Let $(e_n)$ be an orthonormal sequence in a Hilbert space $H$. The following are equivalent:

1. $(e_n)$ is complete.
2. $\text{clin}\{e_n \ | \ n\in \mathbb{N}\} = H$,
3. $||x||^2 = \sum_{n=1}^\infty |(x,e_n)|^2, \quad \text{for all} \ x\in H$.

For showing $(2)=>(1)$, the following text is used in the proof

Let $x\in H$ such that $(x,e_n)=0$ for all $n$. Define $$E = \{y\in H : (x,y) = 0\}.$$ $E$ is a subspace of $H$ and by the continuity of the inner product it is closed.

I don't understand how the continuity of the inner product is used to state $E$ is closed?
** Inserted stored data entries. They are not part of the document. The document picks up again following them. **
strained cells' levels (r2SCAN, without spin-orbit coupling) run on Se3 Sn2 [Pnma], temperature: 300, bands: hse06, carriers: electrons, doping: 19 finished: deformation potential constant E_1 for electrons = 1.8 eV
r²SCAN run on Sr2Y2O5 [Pbam] finished: optical dielectric constant calculated with r2SCAN = 3.60
r²SCAN run on Se4 Sn3 Sr1 [Cmmm], (021) slab finished: specific surface energy = 0.2 J m⁻²
G0W0@r2SCAN run on Ga2 Ge1 Te1 [I-42d], gap: G0W0, wavelength: 248, thickness: 500 finished: computed G₀W₀ quasiparticle gap to which the spectrum is aligned = 1.18 eV
HSE06 run on Cd5 O1 Se4 [I-4m2] finished: computed band gap = 1.2 eV
r²SCAN run on Cu1 Ga3 Hf2 [Cm], (010) slab finished: workfunction = 4.4 eV
r²SCAN run on Ba2Ti6O13 [C2/m] finished: E_form = -3.4 eV/atom
r²SCAN run on Y3HfN4 [Cmmm] finished: average volume per atom = 14 Å³/atom
r2SCAN+rVV10 run on MoTe2O7 [P21/c] finished: computed Kane energy at the minimum direct band gap = 0.06 eV
r²SCAN run on Ce3 Ge1 O8 [I-42m], (103) slab finished: specific surface energy = 1.1 J m⁻²
phonons alone in r2SCAN, at 300 K run on Hf2 N3 Y1 [P-3m1] finished: electronic mean free path ℓ at T = 300 K calculated with r²SCAN = 7.1 nm
Meep, on r2SCAN run on H2 Hf2 Pd1 [I4/mmm] finished: extinction ratio of the wire-grid polariser at a wavelength of 365 nm = 19.5 dB, WGP transmission T (λ = 365 nm) = 67 %
anisotropic Eliashberg theory in r2SCAN run on Ca1 In4 Rh1 [Pmma] finished: anisotropic Eliashberg Tc with the r2SCAN functional (incl. SOC correction, if any) = 0.0 K
r²SCAN run on Y2Au2In [P4/mbm] finished: bulk modulus K = 89 GPa
phonons alone in PBEsol, with the spins held in order, at 300 K run on Co4 Fe3 [I4/mmm] finished: electron mean free path due to electron-phonon scattering at 300 K = 63.2 nm, intrinsic (phonon-limited) resistivity ρ at 300 K = 2.38 μΩ·cm
Boltzmann equation in r2SCAN run on ZnSiAsP [I212121] finished: relative coherence contribution to the lattice thermal conductivity at 300 K (BTE, r2SCAN) = 0.41 %, lattice thermal conductivity anisotropy ratio κ_max/κ_min at 300 K (BTE, r2SCAN) = 1.08, worst-direction phonon thermal conductivity k_ph at 300 K (Boltzmann transport, r2SCAN) = 19.17 W/m·K, average phonon linewidth-to-frequency ratio at 300 K from the Boltzmann transport equation with r2SCAN = 0.71 %, lattice thermal conductivity (κ_xx + κ_yy + κ_zz)/3 at 300 K (r2SCAN, BTE) = 20.04 W/m·K
DD-r2SCANH with spin-orbit coupling run on Bi1 I1 O2 Pb1 [I4mm] finished: computed band gap = 2.5 eV [measured: Bi1 I1 O2 Pb1 (alloy, I4/mmm): band gap = 2.2 eV (absorption edge in diffuse reflectance at ambient pressure)]
a calculation of effective masses (r2SCAN on HSE06's structure, without spin-orbit coupling) run on wurtzite LiBr [P6_3mc] finished: magnitude of the exchange splitting of the conduction band edge = 0.00 eV, splitting between the lowest and next conduction bands at the conduction band minimum = 2.02 eV, smallest energy separation to the next band among states near the valence band maximum = 0.00 eV, m_h* along the lightest direction = 1.07 m_0, highest hole effective mass in any crystal direction = 3.57 m_0, absolute VBM offset between spin channels = 0.00 eV
r²SCAN run on O4 Pd1 Pr2 [Cmce] finished: average volume per atom = 15 Å³/atom
r²SCAN run on ilmenite-type MnSnO3 finished: shear modulus = 54 GPa, elastic modulus (E) = 145 GPa
r²SCAN run on RbAlO2 [Fd-3m] finished: E_form = -2.8 eV/atom
Boltzmann equation in r2SCAN+U run on spinel Na2WO4 finished: coherence fraction κ_C/κ_L at 300 K (r2SCAN+U, BTE) = 12.39 %, lattice thermal conductivity anisotropy κ_max/κ_min at 300 K (r2SCAN+U, BTE) = 1.00, κ_lat along the lowest-conductivity axis (T = 300 K, BTE, r²SCAN+U) = 2.41 W/m·K, mean relative phonon linewidth at 300 K (BTE, r2SCAN+U) = 3.05 %, κ_l,avg (300 K, phonon BTE, r2SCAN+U) = 2.41 W/m·K
r2SCAN+rVV10 with independent particles and r2SCAN+rVV10's gap, at long wavelengths run on Al1 K1 Sb4 [Pnma], gap: own, wavelength: 589, thickness: 500 finished: index of refraction n(λ → ∞) at the independent-particle level = 3.54, independent-particle birefringence Δn in the long-wavelength limit = 0.360
r²SCAN run on alpha-SrTa2O6 finished: net magnetic moment μ = 0.0 μB per atom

- NbSe2 in R-3m: optB88-vdW softest optical mode frequency at q = 0 (negative if unstable) 140.7 cm⁻¹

DFT results

When YCu2 on an AlP(001) substrate is calculated with r2SCAN with HSE06 band edges (remark: this method failed its lab check), the n-type barrier height is 0.07 eV and the p-type barrier height is 2.19 eV.
When NbRuSb(110) grown on MnO2(110) is calculated with r2SCAN+rVV10, the work of separation per unit area is 3.06 J m-2, the shortest interatomic distance across the interface is 1.87 Å and the interfacial dipole is -2.96 eV.
When an Y0.6Be0.4O1.3 gate dielectric on 4H-SiC is calculated with r²SCAN (remark: a learned potential made the glass), the dielectric film density is 4.478 g cm⁻³ and the electronic dielectric constant of the gate insulator is 3.531.
We ran r2SCAN+rVV10 on I-42d SiO2(001), distorted by relaxation, on Im-3m Ta(100) (remark: this method missed its lab check) and found that its cross-plane DC dielectric constant of the film is 3.92.
When a film of Zr3GeO8(001) on Gd2Ti2O7(100) is calculated with r2SCAN+rVV10 with HSE06 band edges (remark: 4f levels left out), the VBO (Zr3GeO8 relative to Gd2Ti2O7) is 0.65 eV and the CBO (Zr3GeO8 relative to Gd2Ti2O7) is 1.87 eV.
When Cd(0001) on HfO2(001) (baddeleyite structure) is calculated with r2SCAN+rVV10 with HSE06 band edges, the n-type barrier height is 1.46 eV.
We ran r2SCAN+rVV10 on ScAs(100) grown on LaRhO3(001) (remark: this method failed a lab check: work of separation) and found that its work of separation per unit area is 1.57 J m-2.
We ran r2SCAN+rVV10 with HSE06 band edges on the ZrPtGe(001)/Ba3P14(011) interface (remark: this method failed a lab check: a barrier's change between two metals on one substrate) and found that its n-type barrier height is 0.87 eV and its p-type barrier height is 1.57 eV.
When a film of MgGeP2(001) on CdGeAs2(100) is calculated with HSE (remark: not checked against measurements), the VBO (MgGeP2 relative to CdGeAs2) is -0.68 eV and the CBO (MgGeP2 relative to CdGeAs2) is 0.95 eV.
We ran r2SCAN+rVV10 on I-42d CuInSe2(103) on I-42d AgAlSe2(103), fit 2 (remark: not checked against measurements) and found that its VBO (CuInSe2 relative to AgAlSe2) is 0.83 eV and its CBO (CuInSe2 relative to AgAlSe2) is -0.93 eV.
When Ru2Si on Si(110), with segregated Te is calculated with r²SCAN, the interfacial energy per unit area (γ_int) is -0.18 J m-2.
When single-layer phosphorene supported on In(001) is calculated with r2SCAN+rVV10 with HSE06 band edges (remark: this method failed a lab check: a barrier's change between two contacts, against spectra), the n-type barrier height is 0.313 eV and the p-type barrier height is 1.205 eV.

Computed values

According to HISS, Ge2 Sc5 Te2 [Cmce] has a N(E) within ~0.4 eV of E$_{F}$ of 0.621 states/eV per atom.
According to DFT-r2SCAN, Cd replacing Al (next to 6 Al, 4 Pt and 4 Rh) in Al3 Ni1 Pt1 Rh1 [P4mm] (1 in every 12 substituted) has a N(E) within ~0.4 eV of E$_{F}$ of 0.357 states/eV per atom.
According to optB88-vdW, Ca1 Ir2 Sn2 [Cmme] has a N(E) within ~0.4 eV of E$_{F}$ of 0.480 states/eV per atom.
At the rVV10 level, VSe5 [Cmcm] (remark: doubtful: the k-mesh, or the interpolation on it, may be too coarse) shows a N(E) within ~0.4 eV of E$_{F}$ of 0.271 states/eV per atom.
At the HLE17 level, the neutral Ru vacancy (site 1 of 3) in Rh1 Ru3 Y4 [P4/mmm] (32-site supercell) shows a N(E) within ~0.4 eV of E$_{F}$ of 0.612 states/eV per atom.
At the DFT-HSE06 level, a neutral Cu-on-Si antisite (site 1 of 2) in Cu2Si [P-62m] (27-atom cell) shows a N(E) within ~0.4 eV of E$_{F}$ of 0.207 states/eV per atom.
At the r²SCAN+SOC level, Ti substituting for Al (site 3 of 3) in MoAl5 [P6322] (1 in 30) shows a N(E) within ~0.4 eV of E$_{F}$ of 0.229 states/eV per atom.
At the HSE12s level, Ni1 Ru3 Sc2 [R-3m] shows a N(E) within ~0.4 eV of E$_{F}$ of 0.433 states/eV per atom.
At the DFT-HSE06 level, Si replacing Pt in Al1 Pt3 [Pm-3m] (16.7% Si doping) shows a N(E) within ~0.4 eV of E$_{F}$ of 0.291 states/eV per atom.
At the DFT-r2SCAN level, a neutral Pd vacancy in TiPtPd [Pnma] (24-atom cell) shows a N(E) within ~0.4 eV of E$_{F}$ of 0.636 states/eV per atom.
According to DFT (LDA), neutral H in an interstitial position in ordered Hf$_{2}$Sn$_{0.5}$Ge$_{0.5}$ [P4/mcc] (24-site supercell) has a N(E) within ~0.4 eV of E$_{F}$ of 0.453 states/eV per atom.
At the revTPSS level, Au replacing Cu in Ba2 Cu1 Sr2 [P4/mmm] (25% Au doping) shows a N(E) within ~0.4 eV of E$_{F}$ of 1.125 states/eV per atom.
According to DFT-r2SCAN, Sn substituting for Al in Nb2AlC MAX phase [P63/mmc] (25% Sn) has a N(E) within ~0.4 eV of E$_{F}$ of 0.402 states/eV per atom.
According to r²SCAN+SOC, Ca replacing Nb in A15 Nb$_{3}$Au (1 in every 24 substituted) has a N(E) within ~0.4 eV of E$_{F}$ of 1.040 states/eV per atom.
At the DFT-PBEsol level, Ca5 Mg1 [P-62m] shows a N(E) within ~0.4 eV of E$_{F}$ of 1.202 states/eV per atom.
At the DFT-r2SCAN level, Zr substituting for Hf in HfTaGe [I4/mmm] (10% Zr) shows a N(E) within ~0.4 eV of E$_{F}$ of 0.420 states/eV per atom.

DFT results

At the DFT (PBEsol) level, Sc3Al2As3Se3 [Pmm2] shows an average electron effective mass of 0.69 m_0.
According to r2SCAN+D3(BJ), an atomically thin sheet of Bi2Sb2STe5 [Cm] (layer count 1) has an average electron effective mass of 0.12 m_0.
At the DFT (LDA) level, YNbIr2Sb2 [Pmn21] shows an average electron effective mass of 0.70 m_0.
At the DFT (PBEsol) level, Cs2I3BrF2 [I4mm] shows an average electron effective mass of 0.36 m_0.
At the HLE16 level, Cu4InGaAl2S8 [Amm2] shows an average electron effective mass of 0.34 m_0.
At the HSE12s+SOC level, Ba2AuN [R-3m] shows an average electron effective mass of 0.26 m_0.
According to r2SCAN+D3(BJ)+SOC, HgP2 [Pna21] (remark: doubtful) has an average electron effective mass of 0.61 m_0.
According to sX-LDA, Ca2MgO3 [P-3m1] (remark: doubtful) has an average electron effective mass of 0.37 m_0.
At the optB88-vdW level, Ba6Au3SbAs2 [Immm] (remark: doubtful) shows an average electron effective mass of 0.13 m_0.
According to LAK, Ca3Hf2SnN6 [C2/m] (remark: doubtful) has an average electron effective mass of 0.43 m_0.
At the DFT (PBEsol) level, Zn3CdTa2N6 [C2] shows an average electron effective mass of 0.45 m_0.
According to optB88-vdW, Cu2HfS3 [P21/m] (remark: doubtful) has an average electron effective mass of 1.03 m_0.
According to DFT (PBEsol), RuFeP4 [P2/m] (remark: doubtful: the gap is so narrow that the bands may be inverted) has an average electron effective mass of 1.20 m_0.
At the r2SCAN+D3(BJ)-ATM level, InGa5Se5S [Cm] shows an average electron effective mass of 0.15 m_0.
According to DFT (LDA), Cs2MgZnTl2F8 [Amm2] has an average electron effective mass of 0.66 m_0.
At the DFT (r2SCAN) level, Na5LiO6 [R32] shows an average electron effective mass of 0.62 m_0.
According to DFT (PBEsol), KNaBeGeCl6 [R3] has an average electron effective mass of 1.16 m_0.
At the hybrid DFT (HSE06) level, Zn4SSe2Te [R3m] shows an average electron effective mass of 0.15 m_0.
At the DFT (PBEsol) level, Rh4Bi3PS4 [R3] shows an average electron effective mass of 0.68 m_0.
At the WC level, Li2SiTeSe2 [Cmc21] shows an average electron effective mass of 0.51 m_0.
At the DFT (r2SCAN) level, SrGaTaO5 [C2/c] shows an average electron effective mass of 0.73 m_0.
At the r2SCAN-L level, CsLiTeBr6 [P312] shows an average electron effective mass of 2.09 m_0.
At the DFT (r2SCAN) level, NaZn2GaO4 [I-42m] shows an average electron effective mass of 0.27 m_0.
At the DFT (PBEsol) level, TlAuI6 [C2/m] shows an average electron effective mass of 0.23 m_0.
According to N12, CsCaMnCl6 [C2] (remark: doubtful) has an average electron effective mass of 7.92 m_0.
According to DFT (r2SCAN), In2Al2AsSb3 [P1] has an average electron effective mass of 0.07 m_0.
At the DFT (r2SCAN) level, Ag2CdSiS2Te2 [Fmm2] shows an average electron effective mass of 0.15 m_0.
At the DFT (r2SCAN) level, Cr2Ag2SbS6 [C2/m] shows an average electron effective mass of 0.54 m_0.
According to r2SCAN+D3(BJ), a sheet of MgSn2O3 [Pmmn] (2 layers) has an average electron effective mass of 0.48 m_0.
At the rVV10 level, Mn2NiO8 [P-3] shows an average electron effective mass of 2.28 m_0.
At the AM05 level, Sr2Cu2OSeF2 [P4mm] shows an average electron effective mass of 0.26 m_0.
According to DFT (PBEsol), BaSrAl4S4Se4 [C222] (remark: doubtful: the result may have an error that comes from the set-up or the analysis) has an average electron effective mass of 0.41 m_0.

{"formula": "amorphous indium gallium zinc oxide (In:Ga:Zn = 2:1:2 in atomic ratio) with interstitial chlorine", "case": "charge -1, as a chloride ion, with Cl bonded to Zn at 2.42 Å, In at 2.62 Å, In at 2.72 Å, Zn at 2.84 Å", "xc": "r²SCAN", "remark": "a learned potential made the glass", "highest harmonic wavenumber of the defect's atoms, with the host held [cm-1]": 242, "Bader charge of that Cl [e]": -0.66}
{"formula": "N_O defect in melt-quenched amorphous InGaZnO4 (quench rate: 3 K/ps)", "case": "charge -1, as a nitride ion, with N bonded to Ga at 1.85 Å, Zn at 1.93 Å, In at 2.11 Å, In at 2.20 Å", "xc": "r²SCAN", "remark": "a learned potential made the glass", "highest harmonic wavenumber of the defect's atoms, with the host held [cm-1]": 701, "Bader charge of that N [e]": -1.55}
{"formula": "amorphous indium gallium zinc oxide (In:Ga:Zn = 3:1:1 in atomic ratio) with interstitial oxygen", "case": "charge -2, as an oxide ion, with O bonded to Ga at 1.92 Å, In at 2.16 Å, In at 2.23 Å", "xc": "r²SCAN", "remark": "a learned potential made the glass", "highest harmonic wavenumber of the defect's atoms, with the host held [cm-1]": 552, "Bader charge of that O [e]": -1.30}
{"formula": "incorporated water (one molecule, as H2O or two hydroxyls) in amorphous In-Ga-Zn-O with [In]:[Ga]:[Zn] = 4:2:3", "case": "charge 0, as two hydroxyls, with O bonded to In at 2.21 Å, In at 2.24 Å, Zn at 2.44 Å, and O bonded to In at 2.17 Å, In at 2.21 Å", "xc": "r²SCAN", "remark": "a learned potential made the glass", "highest harmonic wavenumber of the defect's atoms, with the host held [cm-1]": 3674, "mean Bader charge of that O [e]": -1.29}
{"formula": "amorphous indium gallium zinc oxide (In:Ga:Zn = 1:3:2 in atomic ratio) with interstitial fluorine", "case": "charge -1, as a fluoride ion, with F bonded to In at 2.12 Å, Zn at 2.35 Å, In at 2.39 Å", "xc": "r²SCAN", "remark": "a learned potential made the glass", "highest harmonic wavenumber of the defect's atoms, with the host held [cm-1]": 388, "Bader charge of that F [e]": -0.80}
{"formula": "Cl on O's site in amorphous In-Ga oxide (In:Ga = 1:5)", "case": "charge -1, as a chloride ion, with two electrons trapped near it, with Cl bonded to Ga at 2.41 Å, Ga at 2.43 Å", "xc": "r²SCAN", "remark": "a learned potential made the glass; in a larger cell the conduction band may take its electrons", "highest harmonic wavenumber of the defect's atoms, with the host held [cm-1]": 286, "Bader charge of that Cl [e]": -0.68}
{"formula": "interstitial O in amorphous In-Ga oxide (In:Ga = 1:2)", "case": "charge -2, as an oxide ion, with O bonded to Ga at 1.80 Å, Ga at 1.85 Å, In at 2.25 Å", "xc": "r²SCAN", "remark": "a learned potential made the glass", "highest harmonic wavenumber of the defect's atoms, with the host held [cm-1]": 711, "Bader charge of that O [e]": -1.30}
{"formula": "N_O defect in a-Ga-Zn-O (Ga/Zn = 1/5)", "case": "charge -1, as a nitride ion, with N bonded to Ga at 1.79 Å, Ga at 1.82 Å, Zn at 1.90 Å", "xc": "r²SCAN", "remark": "a learned potential made the glass", "highest harmonic wavenumber of the defect's atoms, with the host held [cm-1]": 831, "Bader charge of that N [e]": -1.61}
{"formula": "Cl_O defect in a-Ga-Zn-O (Ga/Zn = 5/1)", "case": "charge +1, as a chloride ion, with Cl bonded to Ga at 2.26 Å, Ga at 2.31 Å", "xc": "r²SCAN", "remark": "a learned potential made the glass", "highest harmonic wavenumber of the defect's atoms, with the host held [cm-1]": 342, "Bader charge of that Cl [e]": -0.63}
{"formula": "amorphous indium gallium zinc oxide (In:Ga:Zn = 1:4:1 in atomic ratio) with interstitial chlorine", "case": "charge -1, as a chloride ion, with Cl bonded to Zn at 2.46 Å, In at 2.79 Å, In at 2.89 Å", "xc": "r²SCAN", "remark": "a learned potential made the glass", "highest harmonic wavenumber of the defect's atoms, with the host held [cm-1]": 248, "Bader charge of that Cl [e]": -0.70}
{"formula": "F_O defect in a-In-Ga-O (In/Ga = 3/1)", "case": "charge +1, as a fluoride ion, with F bonded to Ga at 2.12 Å, In at 2.20 Å, In at 2.41 Å, In at 2.44 Å", "xc": "r²SCAN", "remark": "a learned potential made the glass", "highest harmonic wavenumber of the defect's atoms, with the host held [cm-1]": 367, "Bader charge of that F [e]": -0.81}
{"formula": "F interstitial in amorphous In-Zn-O (In:Zn = 2:1)", "case": "charge state -1, F⁻ ion bound to In (2.08 Å) and In (2.12 Å)", "xc": "r²SCAN", "remark": "a learned potential made the glass", "highest harmonic wavenumber of the defect's atoms, with the host held [cm-1]": 474, "Bader charge of that F [e]": -0.79}
{"formula": "Cl_O defect in amorphous Ga2O3", "case": "charge -1, as a chloride ion, with two electrons trapped near it, with Cl bonded to Ga at 2.22 Å", "xc": "r²SCAN", "remark": "a learned potential made the glass; the ion has left its site, so it's more like an interstitial near a neutral vacancy", "highest harmonic wavenumber of the defect's atoms, with the host held [cm-1]": 312, "Bader charge of that Cl [e]": -0.66}
{"formula": "N_O defect in a-In-Ga-Zn-O with a cation ratio of In:Ga:Zn = 2:2:1", "case": "charge -1, as a nitride ion, with N bonded to Ga at 1.82 Å, In at 2.05 Å, In at 2.06 Å", "xc": "r²SCAN", "remark": "a learned potential made the glass", "highest harmonic wavenumber of the defect's atoms, with the host held [cm-1]": 788, "Bader charge of that N [e]": -1.51}
{"formula": "N on O's site in amorphous In2O3", "case": "charge -1, as a nitride ion, with N bonded to In at 2.13 Å, In at 2.15 Å, In at 2.15 Å, In at 2.35 Å", "xc": "r²SCAN", "remark": "a learned potential made the glass", "highest harmonic wavenumber of the defect's atoms, with the host held [cm-1]": 603, "Bader charge of that N [e]": -1.53}
{"formula": "one added water molecule (whole or as two hydroxyls) in amorphous In-Ga oxide (In:Ga = 2:1)", "case": "charge 0, as a whole molecule, with O bonded to In at 2.39 Å", "xc": "r²SCAN", "remark": "a learned potential made the glass", "highest harmonic wavenumber of the defect's atoms, with the host held [cm-1]": 3289, "Bader charge of that O [e]": -1.29}
{"formula": "interstitial F in amorphous In-Zn oxide (In:Zn = 1:5)", "case": "charge -1, as a fluoride ion, with F bonded to Zn at 2.10 Å, In at 2.21 Å, In at 2.28 Å", "xc": "r²SCAN", "remark": "a learned potential made the glass", "highest harmonic wavenumber of the defect's atoms, with the host held [cm-1]": 356, "Bader charge of that F [e]": -0.80}
{"formula": "Cl on O's site in amorphous In-Ga oxide (In:Ga = 1:1)", "case": "charge -1, as a chloride ion, with two electrons trapped near it, with Cl bonded to In at 2.53 Å, In at 2.62 Å, Ga at 2.66 Å", "xc": "r²SCAN", "remark": "a learned potential made the glass; in a larger cell the conduction band may take its electrons; the ion has left its site, so it's more like an interstitial near a neutral vacancy", "highest harmonic wavenumber of the defect's atoms, with the host held [cm-1]": 284, "Bader charge of that Cl [e]": -0.66}
{"formula": "F_O defect in a-In-Ga-Zn-O with a cation ratio of In:Ga:Zn = 1:1:4", "case": "charge -1, as a fluoride ion, with two electrons trapped near it, with F bonded to Zn at 2.00 Å, In at 2.16 Å", "xc": "r²SCAN", "remark": "a learned potential made the glass", "highest harmonic wavenumber of the defect's atoms, with the host held [cm-1]": 397, "Bader charge of that F [e]": -0.80}
{"formula": "F_O defect in a-In-Ga-Zn-O with a cation ratio of In:Ga:Zn = 1:3:6", "case": "net charge +1, threefold-coordinated fluoride, F–Ga distance 1.95 Å, F–Zn distances 2.06 and 2.13 Å", "xc": "r²SCAN", "remark": "a learned potential made the glass", "highest harmonic wavenumber of the defect's atoms, with the host held [cm-1]": 412, "Bader charge of that F [e]": -0.79}
{"formula": "F interstitial in amorphous In-Zn-O (In:Zn = 1:2)", "case": "net charge -1, threefold-coordinated fluoride, F–Zn distance 2.03 Å, F–In distances 2.33 and 2.36 Å", "xc": "r²SCAN", "remark": "a learned potential made the glass", "highest harmonic wavenumber of the defect's atoms, with the host held [cm-1]": 382, "Bader charge of that F [e]": -0.82}
{"formula": "N_O defect in a-In-Ga-Zn-O with a cation ratio of In:Ga:Zn = 3:2:1", "case": "charge -1, as a nitride ion, with N bonded to In at 2.12 Å, In at 2.16 Å, In at 2.25 Å, In at 2.25 Å", "xc": "r²SCAN", "remark": "a learned potential made the glass", "highest harmonic wavenumber of the defect's atoms, with the host held [cm-1]": 578, "Bader charge of that N [e]": -1.50}
{"formula": "N_O defect in a-In-Ga-Zn-O with a cation ratio of In:Ga:Zn = 4:1:1", "case": "charge -1, as a nitride ion, with N bonded to Ga at 1.86 Å, In at 2.06 Å, In at 2.08 Å", "xc": "r²SCAN", "remark": "a learned potential made the glass", "highest harmonic wavenumber of the defect's atoms, with the host held [cm-1]": 689, "Bader charge of that N [e]": -1.54}
{"formula": "N on O's site in amorphous In-Ga-Zn oxide (In:Ga:Zn = 1:2:1)", "case": "charge -1, as a nitride ion, with N bonded to Zn at 1.88 Å, Ga at 1.89 Å, Ga at 1.90 Å, Ga at 2.09 Å", "xc": "r²SCAN", "remark": "a learned potential made the glass", "highest harmonic wavenumber of the defect's atoms, with the host held [cm-1]": 701, "Bader charge of that N [e]": -1.59}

Let $(y_n)$ be a convergent sequence in $E$ and denote by $y_0$ its limit.
We have $(x,y_n)=0$ for all $n$ and, by continuity of the inner product:
$(x,y_n) \to (x,y_0)$.
This shows $(x,y_0) =0$, hence $y_0 \in E$.
Fix $x \in H$, and consider the function $$H \to \mathbb C$$ sending $$y \mapsto (x, y).$$ As you say, this is a continuous function.
Being continuous, the preimage under this function of every closed subset of $\mathbb C$ is a closed subset of $H$. In particular, the preimage of $\{ 0 \} \subset \mathbb C$ is $$E = \{ y \in H \ : \ (x, y) = 0 \},$$ and this is a closed subset of $H$.